What the task requires: Word for word, restate the records that come after this.

Excerpts from a dataset:
compound	space group	system	method	remark	volume per atom [A^3/atom]
tetragonal GaAlMg$_{2}$Y$_{2}$La$_{2}$	P4mm, #99	1 + 1 superlattice	DFT-r2SCAN	-	27
tetragonal Bi$_{2}$Zn$_{2}$Sr	I4/mmm, #139	-	DFT-PBEsol	-	26
tetragonal NiZr$_{4}$	I4/m, #87	-	BEEF-vdW	-	21
C14 Co$_{3}$Nb$_{2}$Si	-	-	MACE-MPA-0 (machine-learned potential)	-	13
Co2NiCuAl2In2	Pmm2	1 + 1 superlattice	DFT-HSE06	doubtful	14
orthorhombic AgCa$_{2}$N	Cmcm, #63	-	DFT-r2SCAN	-	20
Cu2TlInSe4	I-4	1 + 1 superlattice	DFT-r2SCAN	-	25
monoclinic BaSiGe	P2/c, #13	2 + 2 superlattice	DFT-PBEsol	-	26
orthorhombic PtW	Pmma, #51	-	SevenNet-0 (machine-learned potential)	-	16
LaNi2Pb	Pmma	-	PET-OMat-S (machine-learned potential)	-	21
orthorhombic Nb$_{4}$TiHf	Amm2, #38	1 + 1 superlattice	PET-OMat-S (machine-learned potential)	-	19
Y2Si3Ge3	C2/m	2 + 2 superlattice	DFT-PBEsol	-	19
Within DFT-PBEsol, orthorhombic O₆Pb₂ScTa [Amm2, #38] (remark: without LO-TO splitting) is found to have a top optical phonon of 742 cm⁻¹. In the lab, O6Pb2ScTa (Fm-3m) shows a highest zone-centre phonon of 823 cm⁻¹ (single crystal, Raman scattering).
orthorhombic B₄V₃ [Immm, #71] was studied in DFT-PBEsol (remark: without LO-TO splitting), where its top optical phonon equals 921 cm⁻¹.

Solution to this problem:
compound	space group	system	method	remark	volume per atom [A^3/atom]
tetragonal GaAlMg$_{2}$Y$_{2}$La$_{2}$	P4mm, #99	1 + 1 superlattice	DFT-r2SCAN	-	27
tetragonal Bi$_{2}$Zn$_{2}$Sr	I4/mmm, #139	-	DFT-PBEsol	-	26
tetragonal NiZr$_{4}$	I4/m, #87	-	BEEF-vdW	-	21
C14 Co$_{3}$Nb$_{2}$Si	-	-	MACE-MPA-0 (machine-learned potential)	-	13
Co2NiCuAl2In2	Pmm2	1 + 1 superlattice	DFT-HSE06	doubtful	14
orthorhombic AgCa$_{2}$N	Cmcm, #63	-	DFT-r2SCAN	-	20
Cu2TlInSe4	I-4	1 + 1 superlattice	DFT-r2SCAN	-	25
monoclinic BaSiGe	P2/c, #13	2 + 2 superlattice	DFT-PBEsol	-	26
orthorhombic PtW	Pmma, #51	-	SevenNet-0 (machine-learned potential)	-	16
LaNi2Pb	Pmma	-	PET-OMat-S (machine-learned potential)	-	21
orthorhombic Nb$_{4}$TiHf	Amm2, #38	1 + 1 superlattice	PET-OMat-S (machine-learned potential)	-	19
Y2Si3Ge3	C2/m	2 + 2 superlattice	DFT-PBEsol	-	19
Within DFT-PBEsol, orthorhombic O₆Pb₂ScTa [Amm2, #38] (remark: without LO-TO splitting) is found to have a top optical phonon of 742 cm⁻¹. In the lab, O6Pb2ScTa (Fm-3m) shows a highest zone-centre phonon of 823 cm⁻¹ (single crystal, Raman scattering).
orthorhombic B₄V₃ [Immm, #71] was studied in DFT-PBEsol (remark: without LO-TO splitting), where its top optical phonon equals 921 cm⁻¹.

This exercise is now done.